How is the money interest rate set?  It is based on the natural rate of interest, which is the difference in the price of a good today versus its price at some time in the future.  If someone can borrow $100, buy raw materials, convert them into a finished good which can be sold in one year for $110, he will pay up to 10% interest for that loan.  The market for money and the information it conveys allows for the supply and demand of other goods to tend toward equilibrium.  The existence of money in an economy allows for an increase in the division of labor, as some people will choose to exchange their labor for money instead of producing an entire good on their own.  This allows for greater specialization and it increases efficiency, so this would not seem to be a destabilizing force necessitating the benevolent wisdom of our deus ex machina.

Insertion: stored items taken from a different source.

Calculated properties

With r²SCAN ΔSCF, we obtain for a metal with a share of the trapped electrons at an O vacancy (charge 0) in amorphous 2:1:2 indium-gallium-zinc oxide (remark: not checked against measurements; a learned potential made the glass; some sites may ionize in a larger cell) an average In 3d binding energy shift for 12 sites occupied by In, with respect to the In average in the defect-free film of -0.32 eV, a lower end of the range of In 3d binding-energy shifts ΔEb at 12 In sites (zero at the In mean of the film without defects) of -0.70 eV, a ΔBE(In 3d) relative to the In mean in the defect-free film (max of 12 In sites) of -0.04 eV, a 1σ width of the In 3d core-level shift (CLS) distribution for the 12 sites where that species is In of 0.24 eV, an average In 3d binding energy shift of the 7 In atoms coordinated by 4 O, with respect to the In average in the defect-free film of -0.25 eV and an average In 3d binding energy shift of the 3 In atoms coordinated by 5 O, with respect to the In average in the defect-free film of -0.29 eV.
With r²SCAN+rVV10, we obtain for 1H-WS2 monolayer, free-standing, with one top-side S point vacancy and one Bi atom (at the transition state for passing through) an out-of-plane position relative to the sheet centre plane of -1.19 Å, a net Bader charge of Bi of 0.44 e, a Hirshfeld spin moment of Bi of 0.17 Bohr magnetons, a total spin moment M_tot of 1 Bohr magnetons, a minimum Bi–S separation of 2.43 Å and a minimum Bi–W separation of 2.67 Å.
Calculations on a free pair of neutral calcium and lanthanum atoms (lowest electronic state found, relative to the separate atoms) with scalar-relativistic Hartree-Fock (remark: not checked against measurements) yield an interaction potential at an internuclear distance of 0.6 Å of 1054.2 eV, an interaction potential at an internuclear distance of 0.7 Å of 633.7 eV, an interaction potential at an internuclear distance of 0.8 Å of 409.1 eV, an interaction potential at an internuclear distance of 0.9 Å of 277.8 eV, an interaction potential at an internuclear distance of 1 Å of 191.2 eV and an interaction potential at an internuclear distance of 1.1 Å of 130.1 eV.
With B2GP-PLYP-D3(BJ)//ωB97X-D3(BJ), we obtain for gaseous WF5⁻ (triplet, anion of: tungsten pentafluoride) (remark: the singlet is spin-contaminated, so the true gap is probably about twice this) a singlet energy relative to the triplet (without ZPE) of 0.28 eV.
Calculations on SiF2CH3* → CH3* + SiF2* on W(110) with optB88-vdW//rev-vdW-DF2 (remark: the same calculation in rev-vdW-DF2 missed its lab check) yield a forward activation barrier from the adsorbed reactant of 0.73 eV.
Calculations on the reaction Mo(hfac)3* → Mo(hfac)3(g) at the added Mo atom (originally bonded to 4 Mo) on Mo(110) with an adatom (1.75 nm² cell) with RPBE//r²SCAN+rVV10 (remark: not checked against measurements; a state may be metastable; crowded by its periodic images) yield an energy to desorb the etch product of 1.84 eV.
Calculations on the ethylenediamine-assisted reaction Ge(SiH3)(OH)2-SiH3 + H2O (aq, Ge-Si cleavage, SiGe cluster model) (3 further explicit waters, etchant at 1 mol/L, associative path) with PBE0-D3(BJ)/SMD//B3LYP-D4 (remark: this method missed its lab check; in ωB97M-V/SMD it lies below a neighboring minimum, so is no barrier from that side) yield an activation free energy ΔG‡ from the isolated reactants to TS1 at 25 °C (H transfer with formation of the Ge-O bond) of 35.5 kJ/mol.
With rev-vdW-DF2, we obtain for atomic bromine on Ru(0001) precovered with a monolayer of H at fcc hollow sites (coverage 0.99 per nm²) (remark: not checked against measurements; a bond of the surface opens) an electronic adsorption energy ΔE_ads, exothermic negative of -2.34 eV and an adsorption energy relative to ½ Br2 of -1.10 eV.
With rev-vdW-DF2, we obtain for an ordered monolayer of the carboxylic acid C12H22O2 (R-COOH → RCOO* + ½ H2, R = undec-10-enyl) on bare Cu(111) substrate (4.55 molecules per nm², 1 per cell) (remark: this kind of calculation missed its lab check) a height of the monolayer's topmost atom above that of the uncoated surface, excluding hydrogen atoms of 14.1 Å.
Calculations on gaseous FeI(CO)2 (name: dicarbonyliodoiron) with r²SCAN-D4//ωB97X-D3(BJ) yield an electronic energy of the doublet relative to the quartet of 0.00 eV.
Calculations on an O atom (bonded to 3 In and 1 Ga; to 2 In and 1 Ga without the defect; 2.53 Å from the defect) at an O vacancy holding one H (charge -1; as H on metal; the missing O was bonded to 1 In, 1 Ga and 2 Zn; nearest metals Zn at 1.7 Å, Zn at 1.8 Å, Ga at 1.8 Å, In at 2.6 Å and Zn at 3.3 Å) in amorphous phase of InGaZnO4 (270 K/ps quench) with r2SCAN meta-GGA (remark: such values missed their lab check; a learned potential made the glass; it may ionize in a larger cell; metals trap two of the electrons, and in HSE06 such forms are almost never as stable as charge +1) yield a ¹⁷O quadrupolar coupling constant C_Q of 3.79 MHz and a quadrupole asymmetry parameter η of 0.49.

It is at this point, where some people exchange their labor for money, when they become employees of other people, that some say that breakdowns can occur and intervention can become necessary.  It is widely agreed that the money paid to the person in exchange for his work is equal to the marginal product of his labor.  It is also contended that people, specifically workers, will supply their labor until the disutility of one more unit of labor equals the utility of the money received, the wage.

Keynes’ General Theory

John Maynard Keynes disagreed with the second contention, and said that if this were so there would be no involuntary unemployment.  Keynes’ opponents said large scale involuntary unemployment would only exist if real wages were kept artificially high by unions of workers or by governments.  Keynes responded that workers suffered from a “money illusion”, meaning that they did not care much about real wages and instead focused on nominal wages.  So even if prices of consumer goods were falling, and real wages were rising, workers would only see the stagnant or falling nominal wages.  Keynes also argued that workers would not be able to affect their real wages much anyway, since their agreed to lower nominal wages would lead to a fall in prices and thus unchanged real wages (although the fact exists that wages make up only a part of production costs).  Involuntary unemployment would exist, said Keynes, if consumer goods rose relative to nominal wages, in other words if real wages fell, and the supply of and demand for labor increased.